#### YOUR GOAL:
In the comments below on a Hawks piece, why is Brennan called "far and away the most fun thing about the movie" Barbary Coast? Answer in one to three sentences.

#### EXTRACT:

- Opening Delimiter -

Great stuff, Glenn. Brennan is truly amazing in Barbary Coast, far and away the most fun thing about the movie, precisely because he seems so thoroughly unmoored from everything else that's going on. And yet he also drives the plot in interesting ways, showing up at key places to nudge the characters in one direction or another, or to impart some new information. Mostly, though, he's just hilarious. He won the Academy Award for Come and Get It, and he's very good there too, but for my money he's even better here.

Brian

Great piece (as always). I love Hawks anecdotes, and the one you open with is wonderful (and tracks so well with what we can see in films like THE BIG SLEEP, too).

Just wondering-- and I hope this isn't weird, but-- I was thinking about how this Hawks piece and the one below it about your experiences working for Soderbergh speak to each other. The anecdote about "teeth or no teeth?" reminds me of your two questions posed to Soderbergh while filming, and I just wondered if you were thinking about your own acting moment when writing this up (or if you think it unconsciously affected your choice of film/topic).

- Closing Delimiter -

#### RECORDS SHOWN:
- Opening Delimiter -

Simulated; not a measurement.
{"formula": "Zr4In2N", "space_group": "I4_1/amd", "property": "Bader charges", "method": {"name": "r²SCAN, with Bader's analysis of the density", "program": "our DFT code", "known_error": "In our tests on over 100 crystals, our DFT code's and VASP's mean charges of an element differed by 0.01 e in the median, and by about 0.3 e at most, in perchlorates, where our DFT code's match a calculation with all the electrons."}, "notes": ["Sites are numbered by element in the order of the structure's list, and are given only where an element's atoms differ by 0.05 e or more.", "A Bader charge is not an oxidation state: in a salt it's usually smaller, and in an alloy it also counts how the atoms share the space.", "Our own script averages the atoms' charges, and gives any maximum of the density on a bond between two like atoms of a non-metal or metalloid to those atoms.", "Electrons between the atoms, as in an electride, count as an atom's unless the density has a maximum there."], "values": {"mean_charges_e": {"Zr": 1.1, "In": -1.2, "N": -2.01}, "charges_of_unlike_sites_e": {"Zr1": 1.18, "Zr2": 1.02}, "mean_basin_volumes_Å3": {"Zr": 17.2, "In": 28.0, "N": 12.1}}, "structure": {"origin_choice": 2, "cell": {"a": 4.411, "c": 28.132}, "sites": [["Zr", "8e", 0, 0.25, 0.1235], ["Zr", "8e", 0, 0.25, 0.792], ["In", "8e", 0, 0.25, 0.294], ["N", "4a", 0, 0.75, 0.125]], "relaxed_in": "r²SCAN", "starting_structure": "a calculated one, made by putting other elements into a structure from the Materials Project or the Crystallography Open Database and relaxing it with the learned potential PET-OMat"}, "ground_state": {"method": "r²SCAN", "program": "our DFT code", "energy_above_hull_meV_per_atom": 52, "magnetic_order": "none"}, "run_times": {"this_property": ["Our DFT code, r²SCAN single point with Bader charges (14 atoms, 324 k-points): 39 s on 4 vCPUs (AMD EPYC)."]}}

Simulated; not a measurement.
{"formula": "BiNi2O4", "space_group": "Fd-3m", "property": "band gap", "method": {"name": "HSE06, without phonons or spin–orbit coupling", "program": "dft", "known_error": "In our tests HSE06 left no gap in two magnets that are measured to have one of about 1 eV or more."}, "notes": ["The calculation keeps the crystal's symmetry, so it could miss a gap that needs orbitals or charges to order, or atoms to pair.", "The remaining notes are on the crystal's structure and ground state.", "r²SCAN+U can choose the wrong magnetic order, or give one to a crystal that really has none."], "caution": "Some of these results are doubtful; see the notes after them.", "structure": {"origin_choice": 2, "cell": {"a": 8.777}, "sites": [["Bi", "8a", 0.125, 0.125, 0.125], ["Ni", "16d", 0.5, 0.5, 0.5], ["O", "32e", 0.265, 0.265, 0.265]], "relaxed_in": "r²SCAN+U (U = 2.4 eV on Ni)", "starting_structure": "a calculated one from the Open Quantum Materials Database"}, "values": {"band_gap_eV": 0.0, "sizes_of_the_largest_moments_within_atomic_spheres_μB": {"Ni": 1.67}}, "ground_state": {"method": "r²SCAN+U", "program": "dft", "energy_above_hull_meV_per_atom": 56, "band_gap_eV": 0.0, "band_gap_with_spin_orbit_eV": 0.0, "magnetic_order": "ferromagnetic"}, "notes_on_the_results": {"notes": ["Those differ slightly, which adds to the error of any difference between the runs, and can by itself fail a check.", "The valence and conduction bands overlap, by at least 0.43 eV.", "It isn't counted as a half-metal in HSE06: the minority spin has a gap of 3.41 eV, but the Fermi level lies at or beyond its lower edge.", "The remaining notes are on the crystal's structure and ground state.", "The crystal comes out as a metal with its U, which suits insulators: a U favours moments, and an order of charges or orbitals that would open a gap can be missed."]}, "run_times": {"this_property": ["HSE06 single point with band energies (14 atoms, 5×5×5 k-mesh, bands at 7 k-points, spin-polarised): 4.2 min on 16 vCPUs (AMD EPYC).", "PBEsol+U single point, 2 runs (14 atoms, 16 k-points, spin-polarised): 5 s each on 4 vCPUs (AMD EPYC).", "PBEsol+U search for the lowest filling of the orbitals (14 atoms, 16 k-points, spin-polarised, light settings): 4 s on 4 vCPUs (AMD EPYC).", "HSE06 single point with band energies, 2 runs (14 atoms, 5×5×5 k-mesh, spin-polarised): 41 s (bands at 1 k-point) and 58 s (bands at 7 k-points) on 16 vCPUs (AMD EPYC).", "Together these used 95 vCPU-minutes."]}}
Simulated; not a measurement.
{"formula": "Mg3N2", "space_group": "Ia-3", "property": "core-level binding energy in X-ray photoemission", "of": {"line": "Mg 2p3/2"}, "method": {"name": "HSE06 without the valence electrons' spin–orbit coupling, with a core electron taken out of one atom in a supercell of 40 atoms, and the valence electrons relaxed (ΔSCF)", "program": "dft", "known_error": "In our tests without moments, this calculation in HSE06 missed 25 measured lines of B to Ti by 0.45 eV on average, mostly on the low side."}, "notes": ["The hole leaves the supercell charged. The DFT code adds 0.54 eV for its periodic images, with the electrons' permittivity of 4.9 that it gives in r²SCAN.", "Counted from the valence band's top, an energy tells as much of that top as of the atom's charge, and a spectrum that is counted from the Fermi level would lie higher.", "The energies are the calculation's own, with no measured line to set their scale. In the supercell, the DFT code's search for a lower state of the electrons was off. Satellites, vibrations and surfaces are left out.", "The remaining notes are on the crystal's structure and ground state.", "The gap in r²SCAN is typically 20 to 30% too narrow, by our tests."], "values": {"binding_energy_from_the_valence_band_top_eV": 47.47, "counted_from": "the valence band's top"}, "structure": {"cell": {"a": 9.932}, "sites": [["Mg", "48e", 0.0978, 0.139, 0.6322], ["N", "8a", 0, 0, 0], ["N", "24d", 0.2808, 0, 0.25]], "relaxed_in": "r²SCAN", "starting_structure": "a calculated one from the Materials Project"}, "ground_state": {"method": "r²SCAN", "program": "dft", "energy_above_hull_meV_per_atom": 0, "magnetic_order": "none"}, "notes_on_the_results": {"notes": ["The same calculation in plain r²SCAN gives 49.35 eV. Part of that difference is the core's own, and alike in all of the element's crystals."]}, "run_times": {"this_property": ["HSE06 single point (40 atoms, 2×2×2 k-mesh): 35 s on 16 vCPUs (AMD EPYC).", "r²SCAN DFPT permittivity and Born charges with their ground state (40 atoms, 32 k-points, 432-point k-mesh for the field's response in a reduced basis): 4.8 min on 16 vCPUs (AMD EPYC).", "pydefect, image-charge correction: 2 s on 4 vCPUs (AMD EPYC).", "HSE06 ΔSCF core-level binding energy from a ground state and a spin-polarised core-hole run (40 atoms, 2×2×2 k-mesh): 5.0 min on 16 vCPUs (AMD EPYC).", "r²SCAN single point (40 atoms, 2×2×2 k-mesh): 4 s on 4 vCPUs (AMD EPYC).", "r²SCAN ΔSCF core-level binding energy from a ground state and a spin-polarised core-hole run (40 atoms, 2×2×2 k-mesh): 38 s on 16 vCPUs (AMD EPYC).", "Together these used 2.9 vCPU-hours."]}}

- Closing Delimiter -

#### ANSWER BOX:
Brennan is called the most fun thing about Barbary Coast precisely because he seems so thoroughly unmoored from everything else that's going on in the movie.